_Activity_
Repeat, line for line, the entries below from the first line to the line containing "Q: What does optB88-vdW", counting both ends.
[Given data — start]
Task: estimate the evGW0@r2SCAN result for Ca2MnI6 (P-31m) (at 0.5 GPa).
Answer: theoretical band gap 5.0 eV

Task: estimate the hybrid DFT (HSE06) result for BiYLa2O4Te2 (Amm2) ([010] axis strained by -3%, remaining dimensions unchanged).
Answer: theoretical band gap 1.8 eV

Q: What does HSE06+D3 give for TeSe (P1) ([100] axis strained uniaxially by -1%)?
A: The theoretical band gap is 1.4 eV.
Experimentally, unstrained Se0.5Te0.5 (alloy, P3121) has an optical gap of 0.75 eV (approximate, nominal composition, optical absorption).

Task: estimate the hybrid DFT (HSE06) result for Ca2OF2 (P-3m1).
Answer: theoretical band gap 6.6 eV

Q: What does optB88-vdW give for Sc2SbS (Pmmn)?
A: The theoretical band gap is 0.0 eV.

Task: estimate the LAK result for PdLaLi (P-62m).
Answer: theoretical band gap 0.0 eV

Task: estimate the HSEsol result for In2Ga2La2O (I4/mmm).
Answer: theoretical band gap 0.0 eV

Task: estimate the N12 result for Cd2CuV (P4/mmm) (cell parameters taken from VCuGa2).
Answer: theoretical band gap 0.0 eV

Task: estimate the rVV10 result for beta-indium(II) selenide (initial symmetry P63/mmc).
Answer: theoretical band gap 0.0 eV
When InSe (P63/mmc) is measured, the band gap is 1.34 eV (12 K, photoluminescence).

Q: What does revTPSS give for ordered Hf0.25Ti0.75O2 (C2/m)?
A: The theoretical band gap is 2.1 eV.

Task: estimate the hybrid DFT (HSE06) result for Ga4AuSb (R-3m).
Answer: theoretical band gap 0.0 eV

Task: estimate the mBJ result for Nb3KRb2O9 (P3m1).
Answer: theoretical band gap 3.5 eV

Crystal  Symmetry  Method  Bulk modulus [GPa]  experiment
CuAu-ordered InGaSb2  -  DFT-LDA  50  -
Li4Zn4As3P  P-43m, cubic  PET-OMat-S (machine-learned potential)  65  -
Na6CuAgO4  R-3, rhombohedral  MACE-MPA-0 (machine-learned potential)  41  -
MgZnSe2  R3m, rhombohedral  PET-OMAD-S+D3(BJ) (machine-learned potential)  57  -
In2GaAs2Sb  Cm  DFT (PBEsol)  54  -
MgCdZnO3  P3m1, trigonal  DFT (PBEsol)  119  -
Ba4Al2TaNbO12  I4/mmm, tetragonal  DFT (PBE)  154  -
Al5GaN6  C2/m, monoclinic  PET-OMAD-S (machine-learned potential)  256  -
Al4As3P  Pm, monoclinic  DFT (PBE)  64  -
La3ScGe3  P-6m2  DFT (PBE)  56  -
Ga4Ta3NbO16  I-42m, tetragonal  MACE-MPA-0 (machine-learned potential)  172  -
WP2  P-6m2, hexagonal  PET-OMat-S (machine-learned potential)  114  WP2 (Cmc21): bulk modulus = 234 GPa (equation-of-state fit to compression data)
[Given data — finish]
_Output below_
Task: estimate the evGW0@r2SCAN result for Ca2MnI6 (P-31m) (at 0.5 GPa).
Answer: theoretical band gap 5.0 eV

Task: estimate the hybrid DFT (HSE06) result for BiYLa2O4Te2 (Amm2) ([010] axis strained by -3%, remaining dimensions unchanged).
Answer: theoretical band gap 1.8 eV

Q: What does HSE06+D3 give for TeSe (P1) ([100] axis strained uniaxially by -1%)?
A: The theoretical band gap is 1.4 eV.
Experimentally, unstrained Se0.5Te0.5 (alloy, P3121) has an optical gap of 0.75 eV (approximate, nominal composition, optical absorption).

Task: estimate the hybrid DFT (HSE06) result for Ca2OF2 (P-3m1).
Answer: theoretical band gap 6.6 eV

Q: What does optB88-vdW give for Sc2SbS (Pmmn)?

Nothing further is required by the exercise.